INITIALLY, AT LEAST, BILL KOCH'S NEW SAN Diego neighbors didn't exactly take to him. They didn't like the rotund bronze nude, quickly nicknamed Roseanne, that he put in his backyard across from the San Diego Yacht Club. And they especially didn't like the idea that an outsider had come to town to supplant their own Dennis Conner as defender of the America's Cup. "There were some who viewed me as a rich Easterner who was going to take the cup away," says Koch, 52. "So when they started giving me a lot of grief, I threatened to turn old Roseanne around."
Two weeks ago, Koch—a West Palm Beach millionaire with maximum technological know-how and minimal sailing experience—turned the yachting world around with a decisive win over Conner, who has skippered the last four Cup matches. By then Koch had appeased the natives by promising to leave the cup at the San Diego Yacht Club—if he beats the Italian syndicate in the Cup finals beginning this week. Koch is confident, despite being outspent by the Italians $230 million to $65 million. "I'm just a kid from Kansas who's only sailed for seven years," he says, "and we've just knocked off the best sailor in the world."

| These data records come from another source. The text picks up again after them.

DFT results

| compound | symmetry | system | functional | remark | result | lab value |
|---|---|---|---|---|---|---|
| trigonal Cd3S2Se | P-3m1 | - | DFT (LDA) | - | bulk modulus K 88 GPa | - |
| trigonal Hf2CN | P-3m1 | - | DFT (PBE) | - | V/N 12.2 Å³ per atom | - |
| orthorhombic Al2SnO5 | Pnma | - | SevenNet-l3i5 (machine-learned potential) | - | wavenumber of the lowest-lying optical phonon at the Brillouin zone centre (negative if imaginary) -78.42 cm⁻¹ | - |
| rhombohedral NiAgCu2 | R3m | - | EAM (force field) | - | bulk modulus K 117 GPa | - |
| cubic Al4AsP3 | P-43m | +0.75% biaxial strain in the (111) plane | GFN1-xTB (tight binding) | - | strain energy Es 1.085 meV per atom; average in-plane stress (tensile positive) 1.053 GPa | - |
| orthorhombic BaSrZr2O6 | Pmm2 | -2% uniaxial strain along [100] | PET-OMat-S (machine-learned potential) | - | V/N 14.7 Å³ per atom | - |
| rhombohedral TiTaCN | R3m | at 6 GPa | DFT (LDA) | - | density of states within about 0.2 eV of the Fermi energy 0.314 states/eV per atom; Fermi velocity averaged over the Fermi surface 7.088 10⁵ m/s | - |
| HgBi2O6 | P42/mnm | - | DFT (PBE) | doubtful | ΔEf -0.57 eV per atom | - |
| CaH2O2 | - | free-standing 2D crystal | PBEsol+U | - | direction-averaged hole mass mh (harmonic mean) 1.252 m0 | - |
| tetragonal Bi2FeAlO6 | P4/mmm | - | LAK | - | calculated band gap 0.00 eV | - |
| hexagonal CoFe | P-6m2 | - | WC | doubtful | calculated band gap 0.00 eV | CoFe (phase not stated): band gap = 0 eV (metallic, no gap) |
| HfSiC2 | P3m1 | - | SevenNet-0 (machine-learned potential) | - | ΔEf -0.20 eV per atom | - |
| orthorhombic SnSi2Ge3 | Imm2 | +1% uniaxial strain along [001] | DFT (PBEsol) | - | wavenumber of the lowest-lying optical phonon at the Brillouin zone centre (negative if imaginary) 61.61 cm⁻¹ | - |
| LuGa2AlO6 | Cm | -3% biaxial strain in the (001) plane | PBE+D3(BJ) | - | strain energy Es 17.71 meV per atom; average in-plane stress (tensile positive) -7.673 GPa | - |
| hexagonal MoAl5 | P6322 | - | optB86b-vdW | - | V/N 15.3 Å³ per atom | volume = 15.43 Å³/atom (diffraction) |
| LiBaB3S6 | Cc | +3% biaxial strain in the (001) plane | DFT (PBE) | - | maximum distance from B to its first-shell neighbors 1.840 angstrom; strain component in the direction normal to (001) -3.287 % | - |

Simulation summary

* Al(N(CH3)2)Br2 adsorbed on Al/Sc-terminated Al3Sc(111): rev-vdW-DF2 shortest Al_ads–Al_surf distance 2.65 Å, shortest Al-Sc distance (adsorbate Al, surface Sc) 3.08 Å, shortest Br-Sc distance (adsorbate Br, surface Sc) 2.82 Å, shortest N-Al distance (adsorbate N, surface Al) 2.09 Å, r_max(Al–Br), adsorbate-internal bonds 2.40 Å, internal Al-N bond length of the adsorbate 1.94 Å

First-principles data

At the DFT-r2SCAN level, NbAlB3 in Cmcm, No. 63 shows a distance between nearest boron atoms of 1.77 angstrom, a minimum Al–B interatomic distance of 2.20 angstrom and a minimum Nb–B interatomic distance of 2.44 angstrom.
At the DFT-r2SCAN level, Ca2LaAg2Sn2 in R-3m, No. 166 shows a minimum Ag–Sn interatomic distance of 2.80 angstrom, a minimum Ca–Sn interatomic distance of 3.19 angstrom and a minimum La–Ag interatomic distance of 3.49 angstrom.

Calculated properties

Al2Ge2La (P-3m1) / a learned potential, Reuss's bound at 300 K, on a structure that the potential relaxed and DFT didn't / Reuss bulk modulus at 300 K by a learned potential 72.1 GPa
alumina (R-3c) / a learned potential, Reuss's bound at 300 K, on a structure that the potential relaxed and DFT didn't / Reuss bulk modulus at 300 K by a learned potential 254.2 GPa [observed: bulk modulus 254 GPa (corundum, polycrystal, 298 K)]
Al2LaSi2 (P-3m1) / a learned potential, Reuss's bound at 300 K, on a structure that the potential relaxed and DFT didn't / Reuss bulk modulus at 300 K by a learned potential 78.4 GPa
CsCl-type PdSc / a learned potential, Reuss's bound at 300 K, on a structure that the potential relaxed and DFT didn't / Reuss bulk modulus at 300 K by a learned potential 119.5 GPa
Na4NiO4 (P-1) / a learned potential, Reuss's bound at 300 K, on a structure that the potential relaxed and DFT didn't / Reuss bulk modulus at 300 K by a learned potential 51.4 GPa
Al2O5Si (Pnnm) / a learned potential, Reuss's bound at 300 K, on a structure that the potential relaxed and DFT didn't / Reuss bulk modulus at 300 K by a learned potential 154.3 GPa [observed: bulk modulus 144.2 GPa (single crystal, single-crystal X-ray diffraction to 9.8 GPa)]
GaHf3N2 (P6_3/mmc) / a learned potential, Reuss's bound at 300 K, on a structure that the potential relaxed and DFT didn't / Reuss bulk modulus at 300 K by a learned potential 192.3 GPa
wurtzite-derived zinc silicon nitride / a learned potential, Reuss's bound at 300 K, on a structure that the potential relaxed and DFT didn't / Reuss bulk modulus at 300 K by a learned potential 208.4 GPa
Within r2SCAN, ordered Sn0.5Ge0.5Si2N4 (I-4, tetragonal) is found to have a bulk elastic modulus of 235 GPa. Within PET-OMat-S (machine-learned potential), Cd3SbI3 (Pm-3m) is found to have a bulk elastic modulus of 31 GPa.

Computed values

| compound | space group | system | method | result |
|---|---|---|---|---|
| ordered Ge0.3Si0.7 | R3m, no. 160 | +1.5% biaxial strain in the (0001) plane | hybrid DFT (HSE06) | lowest ω_opt(Γ) (< 0 if imaginary) 66.68 cm^-1 |
| Sr2Fe2MnCoSi4 | C222, no. 21 | - | SevenNet-0 (machine-learned potential) | polycrystalline shear wave velocity 2.565 km/s; θD from the mean sound velocity 329.1 K |
| ordered MoAs0.5P0.5 | Pmn21, no. 31 | - | DFT (PBEsol) | intrinsic resistivity at 300 K 45.1 uOhm cm |
| Ti3WC3N | R3m | - | r2SCAN+SOC | average DOS within approximately ±0.2 eV of the Fermi level 0.336 states/eV per atom |
| Sc3CuGa5 | P-62m, no. 189 | - | hybrid DFT (HSE06) | average DOS within approximately ±0.2 eV of the Fermi level 0.363 states/eV per atom |
| CaCdGe | P4/nmm | - | DFT (r2SCAN) | lowest ω_opt(Γ) (< 0 if imaginary) 82.27 cm^-1 |
| Ti2Ir2BiSb | P-4m2, no. 115 | - | PET-OMAD-S (machine-learned potential) | lowest ω_opt(Γ) (< 0 if imaginary) 68.28 cm^-1 |
| Y2ZnGeO6 | R-3, no. 148 | - | hybrid DFT (HSE06) | average electron effective mass 0.46 m0 |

With PBEsol, we obtain for Ge1 Hg1 Li2 S3 Se1 (P1) (P1 configuration, 50% heteroatomic pairs) an energy relative to the Cm ordering of 7.032 meV/atom.

Calculations on CuAu-I ordered In<sub>0.5</sub>Ga<sub>0.5</sub>As (P-4m2) with PET-MAD-S 1.6 (machine-learned potential) yield an energy relative to the Cmmm phase of -627.4 meV/atom.

Calculations on C<sub>14</sub>H<sub>4</sub>Se<sub>12</sub> (P-1) (lattice fixed to that of C<sub>14</sub>H<sub>4</sub>S<sub>12</sub>) with r2SCAN+D3(BJ)-ATM yield a conduction-band effective mass of 1.74 m_e.

Calculations on Ag1 O6 Ra2 Re1 (Fm-3m) with PET-MAD-S 1.6 (machine-learned potential) yield a G<sub>VRH</sub> of 29.90 GPa, a VRH-averaged elastic modulus E of 79.73 GPa, an elastic stiffness coefficient c<sub>11</sub> of 129.3 GPa, an elastic stiffness coefficient c<sub>12</sub> of 54.80 GPa, an elastic stiffness coefficient c<sub>44</sub> of 25.79 GPa and a ν<sub>VRH</sub> of 0.333.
{"formula": "L21 MnNi2Al(110)", "case": "film thickness 6.1 Å", "xc": "DFT-PBEsol", "⟨dNN⟩ [Å]": 2.426, "film thickness t from the outermost nuclear positions [Å]": 4.135, "shortest interatomic distance [Å]": 2.371}
{"formula": "epsilon-FeSi", "sg": "P213", "case": "(001) surface, 4.4 Å film", "xc": "DFT-PBEsol", "remark": "doubtful", "⟨dNN⟩ [Å]": 2.297, "film thickness t from the outermost nuclear positions [Å]": 2.922, "shortest interatomic distance [Å]": 2.283}
{"formula": "alpha-AgF2", "case": "sheet, number of layers: 1", "xc": "r2SCAN+D3(BJ)", "⟨dNN⟩ [Å]": 2.087, "thickness excluding van der Waals radii [Å]": 1.821, "unit-cell edge length a [Å]": 3.778, "b-axis length [Å]": 5.935}
{"formula": "WGeSi(100)", "sg": "I4mm", "case": "film thickness 9.8 Å", "xc": "DFT-PBEsol", "⟨dNN⟩ [Å]": 2.591, "film thickness t from the outermost nuclear positions [Å]": 8.340, "shortest interatomic distance [Å]": 2.518}
{"formula": "wurtzite GaN", "sg": "P63mc", "case": "(10-10) surface, 11.2 Å film", "xc": "DFT-PBE", "⟨dNN⟩ [Å]": 1.911, "film thickness t from the outermost nuclear positions [Å]": 9.270, "shortest interatomic distance [Å]": 1.829}
{"formula": "zinc-blende BAs(110)", "case": "film thickness 15.2 Å", "xc": "DFT-r2SCAN", "⟨dNN⟩ [Å]": 2.049, "film thickness t from the outermost nuclear positions [Å]": 13.87, "shortest interatomic distance [Å]": 1.999}
{"formula": "Ce2TeI2", "sg": "R-3m", "case": "sheet, number of layers: 1", "xc": "PBE+D3(BJ)", "⟨dNN⟩ [Å]": 3.148, "thickness excluding van der Waals radii [Å]": 7.678, "unit-cell edge length a [Å]": 4.349}
{"formula": "intermetallic CoFe(110)", "sg": "Pm-3m", "case": "film thickness 5.9 Å", "xc": "DFT-PBEsol", "⟨dNN⟩ [Å]": 2.385, "film thickness t from the outermost nuclear positions [Å]": 3.991, "shortest interatomic distance [Å]": 2.347}
{"formula": "hafnium tin selenide (HfSnSe4)", "sg": "I4_1/a", "case": "(001) face, film thickness 13.7 Å", "xc": "DFT-PBEsol", "⟨dNN⟩ [Å]": 2.622, "film thickness t from the outermost nuclear positions [Å]": 13.05, "shortest interatomic distance [Å]": 2.604}
{"formula": "yttrium tantalum oxide (YTaO4)", "sg": "I-4m2", "case": "(100) face, film thickness 4.0 Å", "xc": "DFT-PBE", "⟨dNN⟩ [Å]": 1.968, "film thickness t from the outermost nuclear positions [Å]": 3.104, "shortest interatomic distance [Å]": 1.835}
{"formula": "Hf2P2S(10-11)", "sg": "P-3m1", "case": "film thickness 6.2 Å", "xc": "DFT-PBE", "⟨dNN⟩ [Å]": 2.457, "film thickness t from the outermost nuclear positions [Å]": 5.178, "shortest interatomic distance [Å]": 2.342}
{"formula": "B20 MnSi(001)", "case": "film thickness 4.5 Å", "xc": "DFT-PBEsol", "⟨dNN⟩ [Å]": 2.333, "film thickness t from the outermost nuclear positions [Å]": 2.983, "shortest interatomic distance [Å]": 2.302}
{"formula": "SrZn2Ag", "sg": "P4/mmm", "case": "(110) surface, 7.3 Å film", "xc": "DFT-PBEsol", "⟨dNN⟩ [Å]": 2.794, "film thickness t from the outermost nuclear positions [Å]": 5.795, "shortest interatomic distance [Å]": 2.553}
{"formula": "As2Se2S", "case": "sheet", "xc": "DFT-PBE", "⟨dNN⟩ [Å]": 2.346, "thickness excluding van der Waals radii [Å]": 3.008, "unit-cell edge length a [Å]": 4.486, "b-axis length [Å]": 12.67, "mean interatomic distance between selenium and its 2 nearest neighbouring atoms [Å]": 2.449, "mean interatomic distance between sulfur and its 2 nearest neighbouring atoms [Å]": 2.291}
{"formula": "niobium molybdenum selenide (NbMoSe4)", "sg": "Pmma", "case": "sheet, N = 2 layers", "xc": "PBE+D3(BJ)", "⟨dNN⟩ [Å]": 2.550, "thickness excluding van der Waals radii [Å]": 9.708, "average interlayer spacing [Å]": 6.301}
{"formula": "P-AuBr", "case": "sheet, N = 5 layers", "xc": "PBE+D3(BJ)", "remark": "doubtful", "⟨dNN⟩ [Å]": 2.487}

Calculated properties

crystal & case & theory & remark & mixing energy relative to isostructural PtPdSe$_{2}$S$_{2}$ and PtPdSe$_{2}$Te$_{2}$ sheets [meV/atom] \\
\hline
ordered PtPdSe$_{2}$Te$_{1.5}$S$_{0.5}$ & isolated sheet & MS2 & doubtful: it includes the strain energy of another functional's geometry & 6.050 \\
ordered PtPdSe$_{2}$Te$_{0.5}$S$_{1.5}$ & isolated sheet & PET-OMAD-S (machine-learned potential) & - & 4.461 \\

Computed values

Se (Pbam) was studied in r2SCAN+rVV10, where its NN Se–Se separation equals 2.36 Å.
Within r2SCAN+rVV10, C$_{16}$H$_{20}$N$_8$O$_8$Zn (P$\bar{1}$) is found to have a d$_{NN}$(O–H) of 0.97 Å, a d$_{NN}$(N–H) of 1.03 Å, a d$_{NN}$(C–H) of 1.08 Å, a d$_{NN}$(C–O) of 1.25 Å, a d$_{NN}$(C–N) of 1.33 Å and a d$_{NN}$(Zn–N) of 2.11 Å.
LaPO (Cmcm) was studied in r²SCAN, where its NN P–P separation equals 2.26 Å and its d$_{NN}$(La–O) equals 2.38 Å.
Within r2SCAN+rVV10, Pb$_4$TeBr$_6$ (Cm) is found to have a d$_{NN}$(Pb–Br) of 2.99 Å and a d$_{NN}$(Pb–Te) of 3.06 Å.
Within r2SCAN+rVV10, KCsGeBr$_4$ (I4mm) is found to have a d$_{NN}$(Ge–Br) of 2.65 Å, a d$_{NN}$(K–Br) of 3.28 Å and a d$_{NN}$(Cs–Br) of 3.46 Å.
Within r²SCAN, Zn$_2$CdBaF$_8$ (P$\bar{1}$) is found to have a d$_{NN}$(Zn–F) of 1.94 Å, a d$_{NN}$(Cd–F) of 2.25 Å and a d$_{NN}$(Ba–F) of 2.57 Å.
Within r²SCAN, Al$_2$Ga$_2$Au$_5$ (P$\bar{1}$) is found to have a d$_{NN}$(Au–Al) of 2.61 Å and a d$_{NN}$(Au–Ga) of 2.61 Å.
Within r²SCAN, Zr2V2Rh (I4/mmm) is found to have a NN V–V separation of 2.68 Å and a d$_{NN}$(Zr–Rh) of 2.83 Å.
LiHC2O2 (P-1) was studied in r²SCAN, where its d$_{NN}$(H–C) equals 1.08 Å, its d$_{NN}$(C–O) equals 1.26 Å and its d$_{NN}$(Li–O) equals 1.93 Å.
Within r²SCAN, Zn$_4$Au$_3$PdBa$_2$ (P$\bar{4}$m2) is found to have a d$_{NN}$(Au–Zn) of 2.61 Å, a d$_{NN}$(Pd–Zn) of 2.61 Å and a d$_{NN}$(Ba–Pd) of 3.41 Å.
Pb$_2$KCs$_2$Cl$_7$ (I4/mmm) was studied in r2SCAN+rVV10, where its d$_{NN}$(Pb–Cl) equals 2.80 Å, its d$_{NN}$(Cs–Cl) equals 3.36 Å and its d$_{NN}$(K–Cl) equals 3.78 Å.
Sn$_2$Au$_2$Ca (C2/m) was studied in r²SCAN, where its d$_{NN}$(Au–Sn) equals 2.72 Å and its d$_{NN}$(Ca–Au) equals 3.28 Å.
Within r²SCAN, Co$_3$SrSi$_2$ (P6/mmm) is found to have a d$_{NN}$(Co–Si) of 2.30 Å and a d$_{NN}$(Sr–Si) of 3.13 Å.
In$_3$CuZr$_5$ (P$\bar{6}$2m) was studied in r²SCAN, where its NN Cu–Cu separation equals 2.63 Å, its d$_{NN}$(Zr–Cu) equals 2.70 Å, its d$_{NN}$(Zr–In) equals 2.94 Å and its NN Zr–Zr separation equals 2.94 Å.
Cr4As3P (Pmm2) was studied in r²SCAN, where its d$_{NN}$(Cr–P) equals 2.47 Å and its d$_{NN}$(Cr–As) equals 2.51 Å.
InCdRbCl$_6$ (P312) was studied in r2SCAN+rVV10, where its d$_{NN}$(In–Cl) equals 2.53 Å, its d$_{NN}$(Cd–Cl) equals 2.63 Å and its d$_{NN}$(Rb–Cl) equals 3.23 Å.
Within r²SCAN, Ca2Ag4F9 (C2/c) is found to have a d$_{NN}$(Ag–F) of 2.21 Å and a d$_{NN}$(Ca–F) of 2.25 Å.
Ru$_2$NbSc (P4/mmm) was studied in r²SCAN, where its d$_{NN}$(Nb–Ru) equals 2.75 Å and its d$_{NN}$(Sc–Ru) equals 2.75 Å.
Within r2SCAN+U, RhNiCuO$_4$ (Imma) is found to have a d$_{NN}$(Cu–O) of 1.92 Å, a d$_{NN}$(Rh–O) of 1.99 Å and a d$_{NN}$(Ni–O) of 2.02 Å.
Within r²SCAN, Rb$_2$CsGeF$_7$ (P4/mbm) is found to have a d$_{NN}$(Ge–F) of 1.80 Å, a d$_{NN}$(Rb–F) of 2.83 Å and a d$_{NN}$(Cs–F) of 2.96 Å.
NiTi$_2$P$_5$ (Pnma) was studied in r²SCAN, where its d$_{NN}$(Ni–P) equals 2.16 Å, its NN P–P separation equals 2.19 Å and its d$_{NN}$(Ti–P) equals 2.49 Å.
Within r2SCAN+rVV10, K2PdSe2 (Immm) is found to have a d$_{NN}$(Pd–Se) of 2.49 Å and a d$_{NN}$(K–Se) of 3.33 Å.
Within r2SCAN+rVV10, RbK2BiSe3 (P213) is found to have a d$_{NN}$(Bi–Se) of 2.67 Å, a d$_{NN}$(K–Se) of 3.28 Å and a d$_{NN}$(Rb–Se) of 3.49 Å.
Within r²SCAN, BaNiIrAs2 (I-4m2) is found to have a d$_{NN}$(Ir–As) of 2.42 Å, a d$_{NN}$(Ni–As) of 2.42 Å and a d$_{NN}$(Ba–As) of 3.41 Å.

| compound | space group | system | expt. | method | remark | result |
|---|---|---|---|---|---|---|
| Mo2Ta | I4/mmm | lattice fixed to that of WMo2 | - | PW91 | - | calculated E_g 0.00 eV |
| Cs2MnS2 | Ibam | -0.75% uniaxial strain along [001] | - | PBEsol | - | largest Cs–ligand distance in the first coordination shell 3.962 Å; mean transverse strain ε_trans 0.206 % |
| ZnMgO2 | R-3m | +1% [11-20] uniaxial strain | - | rigid-ion Morse (force field) | without LO-TO splitting | highest-frequency Γ mode without LO–TO splitting 705 cm^-1 |
| Al3In2NP4 | R3m | at a pressure of 2 GPa | - | PBEsol | - | unit cell dimension a 3.805 Å; lattice constant c 47.21 Å; mass density 3.775 g cm⁻³; avg. NN distance r_NN 2.265 Å; shortest Al–X distance (X in the first shell) 1.876 Å; largest Al–ligand distance in the first coordination shell 2.344 Å |
| cubic PbTiO3 | Pm-3m | at 8 GPa | PbTiO3 (P4mm) at ambient pressure: volume = 12.62 Å³/atom (298 K, diffraction) | PBEsol | - | atomic volume 11.6 Å³ per atom |
| VTiC2 | R-3m | - | - | CHGNet 0.3.0 (machine-learned potential) | - | atomic volume 9.5 Å³ per atom |
| bismuth oxyiodide (BiOI) | - | sheet, +3% uniaxial strain along the shortest lattice vector | - | PBE0@PBE | - | electron affinity 4.18 eV |
| indium germanate (In2Ge2O7) | Fd-3m | biaxial ε_∥ = +2%, (001) plane | - | LDA | doubtful | direction-averaged hole mass m_h (harmonic mean) 1.126 m_e |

First-principles data

According to the RPA on the bulk modulus (on r2SCAN's orbitals), LiIn3As2S2 (space group P-4m2) has a RPA bulk modulus of 47.8 GPa.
{"formula": "SiO₂ (amorphous, OH coverage 4.1 nm⁻²)", "case": "reaction O-H* + Si2H6 → O-SiH2(SiH3)* + H2 (first ligand exchange), 1.45 nm² supercell", "xc": "r2SCAN+rVV10", "remark": "one patch of a glass that a learned potential made; charges from the smooth valence density", "Bader atomic charge on the reacting Si centre at the saddle point [e]": 2.13}
{"formula": "a-Si₃N₄ slab terminated by NH₂ (4.3 nm⁻²) and NH (4.3 nm⁻²)", "case": "reaction [C2H3O2]* + Mo(NtBu)2(NMe2)2 → NMe2* + [C2H3O2]Mo(NtBu)2(NMe2) (Mo(NtBu)2(NMe2)2 = bis(tert-butylimido)bis(dimethylamido)molybdenum) at a full inhibitor layer of acetic acid (bound by AcOH + NH2* → C2H3O2* + NH3; 4.3 per nm²), 1.16 nm² supercell", "xc": "r2SCAN+rVV10", "remark": "an unconfirmed saddle; one patch of a glass that a learned potential made; other bonds change too; the slab has a lower form", "Bader net atomic charge of the reacting Si at the saddle point [e]": 3.16, "Bader net atomic charge of the reacting O at the saddle point [e]": -1.28, "Bader net atomic charge of the reacting Mo at the saddle point [e]": 2.31, "Bader net atomic charge of the reacting N at the saddle point [e]": -1.42}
Computed values

formula & symmetry & measured & theory & result \\
\hline
orthorhombic WO(P2O7) & Pnma & - & r2SCAN shifted to the HSE06 gap & refractive index at 589 nm (along a) 1.82; refractive index at 589 nm (along b) 1.86; refractive index at 589 nm (along c) 1.79 \\
tetragonal Li2HgSiO4 & I-42m & - & r2SCAN shifted to the HSE06 gap & refractive index at 589 nm (across c) 1.94; refractive index at 589 nm (along c) 1.85 \\
trigonal SrAgIO6 & P312 & - & r2SCAN shifted to the HSE06 gap & refractive index at 589 nm (across c) 2.88; refractive index at 589 nm (along c) 2.15 \\
monoclinic Li4NiRuO6 & C2 & - & r2SCAN+U shifted to the HSE06 gap & refractive index at 589 nm (at 5° from c) 2.33; refractive index at 589 nm (nearly perpendicular to the bc plane) 2.76; refractive index at 589 nm (along b) 2.80 \\
rhombohedral Sc3O3Se & R-3 & - & r2SCAN shifted to the HSE06 gap & refractive index at 589 nm (across c) 1.99; refractive index at 589 nm (along c) 1.65 \\
monoclinic C6H12N2O4 & P21 & - & r2SCAN+rVV10 shifted to the HSE06 gap & refractive index at 589 nm (at 38° from c) 1.60; refractive index at 589 nm (along b) 1.60; refractive index at 589 nm (at 19° from a) 1.62 \\
tetragonal Rb2CuBr4 & P4/mmm & - & r2SCAN+rVV10 shifted to the HSE06 gap & refractive index at 589 nm (across c) 2.31; refractive index at 589 nm (along c) 1.63 \\
ZnTcF6 & P-31c & - & r2SCAN shifted to the HSE06 gap & refractive index at 589 nm (across c) 1.64; refractive index at 589 nm (along c) 1.66 \\
NaPO3 & P-1 & NaPO3 (amorphous): refractive index = 1.485 (at 589 nm, glass) & r2SCAN shifted to the HSE06 gap & refractive index at 589 nm (along a) 1.52; refractive index at 589 nm (at 36° from b) 1.53; refractive index at 589 nm (at 41° from c) 1.55 \\
tetragonal BeSO4·4H2O & I-4c2 & refractive index = 1.4658 (at 752.5 nm, in the basal plane, 298 K), refractive index = 1.4395 (single crystal, at 589 nm, along c) & r2SCAN+rVV10 shifted to the HSE06 gap & refractive index at 589 nm (across c) 1.49; refractive index at 589 nm (along c) 1.45 \\
monoclinic Cs2SrPuO4 & P2/m & - & r2SCAN shifted to the HSE06 gap & refractive index at 589 nm (at 43° from c) 1.88; refractive index at 589 nm (along b) 1.96; refractive index at 589 nm (at 25° from a) 2.01 \\
trigonal TlGd(SeO4)2 & P-3m1 & - & r2SCAN shifted to the HSE06 gap & refractive index at 589 nm (across c) 1.72; refractive index at 589 nm (along c) 1.76 \\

Simulation summary

When CsRb3Ni2O4 in Amm2 is calculated with r2SCAN+rVV10, the net magnetization is 0.40 μB per atom.

We ran r²SCAN on Sr2Ir2GaSn in P4mm and found that its ρph(300 K) in the ab plane is 54.43 μΩ·cm, its phonon contribution to the c-axis resistivity at 300 K is 56.29 μΩ·cm, its λe-ph is 0.366 and its 300 K electron mean free path is 4.788 nm.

A gangly 6'5", Koch is one of four sons of Fred C. Koch, who invented a process for increasing the yield of gasoline from crude oil. After earning three degrees in chemical engineering at Massachusetts Institute of Technology, Bill joined his family business in Wichita, Kans., in 1974, then sold his shares to his brothers for $550 million in 1980. Moving to West Palm Beach, where he lives in a modest three-bedroom house with his wife, Joan, and their son, Wyatt, 5, Koch started his own alternative-energy company—and took up sailing in 1984. But it wasn't until the following year, after consulting with MIT buddies to find out "why the boats that were fast were fast," that he began winning.
"You don't have to be the best sailor in the world," says Koch, explaining his defeat of Conner. "You just have to be able to use your will and intellect to give you a clear focus." Of course, it doesn't hurt to have $65 million handy, either.